The format to convert non-image files into: black and white TIFF or color JPEG.
If and how non-image documents should be merged during document conversion and how metadata values should be applied when merging.
The next post-processing step (if any) after document conversion. For example, converted batches might go to a recognition processor job or the commit processor might output them. If no post-processing step is specified, processed batches become available for indexing users to complete.
Figure 6-1 Specifying Documents to Convert on the Document Selection Train Stop
Batches undergoing document conversion may contain a mixture of image and non-image document files. If the processor encounters documents in image format, it processes the batches, skipping conversion of image batch items but merging documents as configured.
In Capture, document conversion is an intermediate batch flow step. This means you must configure how batches reach document conversion (Section 6.7) and the next post-processing step (if any) that occurs after document conversion (Section 6.6).
You can monitor document conversion processing through post-processing options. For example, you can configure separate email notification for batches that process successfully and for those that encounter system errors, and can rename batches and change their status or priority. For post-processing information, see Section 6.6. For information about system errors, see Section 6.8.
The Document Conversion Processor is often used with other processor jobs, as described in the following scenarios:
Using a multi-function device (MFD), an end user scans an expense report, which emails it.
The end user scans the expense report along with receipts into a single PDF file that contains a coversheet with one or more bar codes.
The end user then attaches the PDF to an email and sends it to a designated email account.

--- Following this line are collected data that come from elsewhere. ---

crystal  symmetry  case  experiment  functional  remark  result
Y2Sc3InN6  Pm  -  -  HSE06  -  computed largest eigenvalue gap in the neighborhood of the Fermi level 1.461 eV; computed electronic gap between occupied and empty levels 1.461 eV
Cd6ZnTe7  R3m  -  -  HISS+SOC  -  computed largest eigenvalue gap in the neighborhood of the Fermi level 1.629 eV; computed electronic gap between occupied and empty levels 1.629 eV
wurtzite boron phosphide  -  substitutional Cr impurity at the B site (CrB), 1 of 36 replaced  undoped BP (F-43m): band gap 2.0 eV (300 K)  DD-r2SCANH  -  computed largest eigenvalue gap in the neighborhood of the Fermi level 0.330 eV; computed electronic gap between occupied and empty levels 0.000 eV; total spin moment ms of the cell 3 Bohr magnetons; largest local spin magnetic moment μ_spin 2.933 Bohr magnetons
spinel nickel germanate  -  substitutional Sb impurity at the Ni site (SbNi), 1 of 8 replaced  -  HSE06  doubtful: the moment doesn't fit the electron count, so bands are partly filled on this k-mesh  computed largest eigenvalue gap in the neighborhood of the Fermi level 1.864 eV; computed electronic gap between occupied and empty levels 0.000 eV; total spin moment ms of the cell 13.25 Bohr magnetons; largest local spin magnetic moment μ_spin 1.687 Bohr magnetons
copper metasilicate (CuSiO3)  Pmma  -  CuSiO3 (dehydrated dioptase, R-3): band gap 3.52 eV (powder, 300 K, UV-VIS reflectance)  r2SCAN+D3(BJ)  not the ground state  computed largest eigenvalue gap in the neighborhood of the Fermi level 1.440 eV; computed electronic gap between occupied and empty levels 1.391 eV
AgCuGa2Se2Te2  C2  -  -  HSE06  -  computed largest eigenvalue gap in the neighborhood of the Fermi level 1.256 eV; computed electronic gap between occupied and empty levels 1.256 eV
ordered InP0.5Sb0.5  Pm  neutral Sb self-interstitial (Sb_i), supercell of 24 atoms  -  HSE06  -  computed largest eigenvalue gap in the neighborhood of the Fermi level 0.233 eV; computed electronic gap between occupied and empty levels 0.000 eV
ordered In0.5Ga0.375Al0.125P  Cm  -  -  LDA  -  computed largest eigenvalue gap in the neighborhood of the Fermi level 0.662 eV; computed electronic gap between occupied and empty levels 0.662 eV
InRhF6  C2/m  -  -  LAK  -  computed largest eigenvalue gap in the neighborhood of the Fermi level 2.402 eV; computed electronic gap between occupied and empty levels 2.402 eV
Ga2AlP2As  P3m1  neutral Al vacancy defect (VAl) (next to 1 As and 3 P), supercell of 36 atoms  -  HSE06  doubtful: the moment doesn't fit the electron count, so bands are partly filled on this k-mesh  computed largest eigenvalue gap in the neighborhood of the Fermi level 1.085 eV; computed electronic gap between occupied and empty levels 0.000 eV; total spin moment ms of the cell 2 Bohr magnetons; largest local spin magnetic moment μ_spin 0.273 Bohr magnetons
MgS  F-43m  -  -  HSE06  -  computed largest eigenvalue gap in the neighborhood of the Fermi level 4.564 eV; computed electronic gap between occupied and empty levels 4.564 eV
ordered ZnS0.6Se0.4  R3m  -  -  GGA-PBEsol  -  computed largest eigenvalue gap in the neighborhood of the Fermi level 1.395 eV; computed electronic gap between occupied and empty levels 1.395 eV
Cd3Se2Te  I-4m2  -  -  GGA-PBEsol  -  computed largest eigenvalue gap in the neighborhood of the Fermi level 0.395 eV; computed electronic gap between occupied and empty levels 0.395 eV
ordered ZnS0.5Se0.25Te0.25  I-4  neutral interstitial Li atom (Li_i), supercell of 32 atoms  -  HSE06  -  computed largest eigenvalue gap in the neighborhood of the Fermi level 2.462 eV; computed electronic gap between occupied and empty levels 0.000 eV
cadmium diphosphide (CdP2)  Pna2_1  substitutional Li impurity at the Cd site (LiCd), 1 of 8 replaced  undoped CdP2 (phase not stated): band gap 1.93 eV (approximate)  GGA-PBEsol  -  computed largest eigenvalue gap in the neighborhood of the Fermi level 1.324 eV; computed electronic gap between occupied and empty levels 0.000 eV
BaSi2TeO8  C2/m  substitutional Bi impurity at the Si site (BiSi), 1 of 6 replaced  -  GGA-PBEsol  doubtful  computed largest eigenvalue gap in the neighborhood of the Fermi level 1.463 eV
ordered BeSn0.5Ge0.5As2  I-4  -  -  HISS  -  computed largest eigenvalue gap in the neighborhood of the Fermi level 1.639 eV; computed electronic gap between occupied and empty levels 1.639 eV
Na2ZrTeO6  R-3  substitutional vanadium impurity at the Zr site, 1 of 4 replaced  -  r²SCAN  -  computed largest eigenvalue gap in the neighborhood of the Fermi level 1.546 eV; computed electronic gap between occupied and empty levels 0.000 eV
CdZn5S2Se4  P3m1  neutral S vacancy defect (VS) (next to 3 Cd and 1 Zn), supercell of 36 atoms  -  HSE06  -  computed largest eigenvalue gap in the neighborhood of the Fermi level 2.310 eV; computed electronic gap between occupied and empty levels 2.310 eV
CsCaSbCl6  P312  neutral interstitial O atom (O_i), supercell of 27 atoms  -  MS-B86bl  -  computed largest eigenvalue gap in the neighborhood of the Fermi level 3.074 eV; computed electronic gap between occupied and empty levels 3.074 eV
cesium carbonate (Cs2CO3)  P2_1/c  substitutional N impurity at the O site (NO) (site 1 of 3), 1 of 12 replaced  -  HSE06  doubtful  computed largest eigenvalue gap in the neighborhood of the Fermi level 3.556 eV
ilmenite-type CuVO3  R-3  -  -  HSE06  -  computed largest eigenvalue gap in the neighborhood of the Fermi level 1.736 eV; computed electronic gap between occupied and empty levels 1.736 eV
boron monoselenide (BSe)  -  substitutional Ga impurity at the B site (GaB) in a sheet, 1 of 32 replaced  -  HSE06  -  computed largest eigenvalue gap in the neighborhood of the Fermi level 3.699 eV; computed electronic gap between occupied and empty levels 3.699 eV
LaZr2NbO8  I-4  neutral Nb-on-Zr antisite (4-fold site), 24-atom cell  -  HSE06  -  computed largest eigenvalue gap in the neighborhood of the Fermi level 3.506 eV; computed electronic gap between occupied and empty levels 0.652 eV; total spin moment ms of the cell 1 Bohr magnetons; largest local spin magnetic moment μ_spin 0.367 Bohr magnetons
ordered Y3Ta0.5Nb0.5O7  C2/m  neutral Y vacancy defect (VY) (site 3 of 3), supercell of 44 atoms  -  r²SCAN  -  computed largest eigenvalue gap in the neighborhood of the Fermi level 2.429 eV; computed electronic gap between occupied and empty levels 0.738 eV
In2Al2NP3  Pmm2  -  -  PBE0  -  computed largest eigenvalue gap in the neighborhood of the Fermi level 1.463 eV; computed electronic gap between occupied and empty levels 1.463 eV
Sn2TiO4  P42/mbc  -  band gap 1.5 eV (powder, surface photovoltage spectroscopy)  PBE0-1/3  -  computed largest eigenvalue gap in the neighborhood of the Fermi level 3.249 eV; computed electronic gap between occupied and empty levels 3.249 eV
Bi3InSb2Te9  -  neutral Te vacancy (site 7 of 9) in a sheet, 30-atom cell  -  HSE06  -  computed largest eigenvalue gap in the neighborhood of the Fermi level 0.622 eV; computed electronic gap between occupied and empty levels 0.622 eV
MgSiO3 post-perovskite  Cmcm  Cd substituting for Mg, 1 in 6  undoped MgSiO3 (enstatite, Pbca): band gap 8.8 eV (300 K, normal-incidence specular reflectance)  revPBE0  -  computed largest eigenvalue gap in the neighborhood of the Fermi level 7.064 eV; computed electronic gap between occupied and empty levels 7.064 eV
Ba2V3O9  P2_1  -  -  r2SCAN0  doubtful  computed largest eigenvalue gap in the neighborhood of the Fermi level 4.106 eV
ordered CdS0.2Te0.8  I-4m2  neutral Te self-interstitial (Te_i), supercell of 30 atoms  -  HSE06  -  computed largest eigenvalue gap in the neighborhood of the Fermi level 1.177 eV; computed electronic gap between occupied and empty levels 1.177 eV
FrOsF6  R-3  neutral F vacancy, 24-atom cell  -  DD-r2SCANH  -  computed largest eigenvalue gap in the neighborhood of the Fermi level 5.636 eV; computed electronic gap between occupied and empty levels 5.636 eV; total spin moment ms of the cell 10 Bohr magnetons; largest local spin magnetic moment μ_spin 2.301 Bohr magnetons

The Import Processor imports and processes the email, creates a batch, and forwards it for document conversion.
The Import Processor processes the email message, and creates a batch containing two documents:
1) Report PDF (coversheet/report)
2) Email message, positioned as the last document in the batch
After processing the email message, the Import Processor forwards the batch to the Document Conversion Processor queue.
The Document Conversion Processor converts the documents in the batch to image format, merges the documents (expense report and email message) into a single document, and forwards the batch for recognition processing.

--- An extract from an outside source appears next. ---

Compound	Space group	System	Functional	Formation energy per atom [eV/atom]
InxAl1−xP (x = 0.108)	No. 216	random-alloy phase	r2SCAN+rVV10	-0.68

The Document Conversion Processor converts the PDF and email message to image format, so that the Recognition Processor can perform bar code recognition on them.
The Document Conversion Processor merges the two documents into a single document. In case the email had important information, it is included as the last page of the expense document.
The Document Conversion Processor forwards the batch to the Recognition Processor queue.
The Recognition Processor performs bar code recognition and indexing of the document, then forwards the batch for committing.
The Commit Processor commits the batch.
A vendor sends an email to a designated email account with two invoices in PDF format attached and explanatory text in the email message's body text.
The Import Processor imports and processes the email message, creating a batch containing three documents.
The import job is configured to place the email message body as the last document in the batch and to forward the batch for document conversion.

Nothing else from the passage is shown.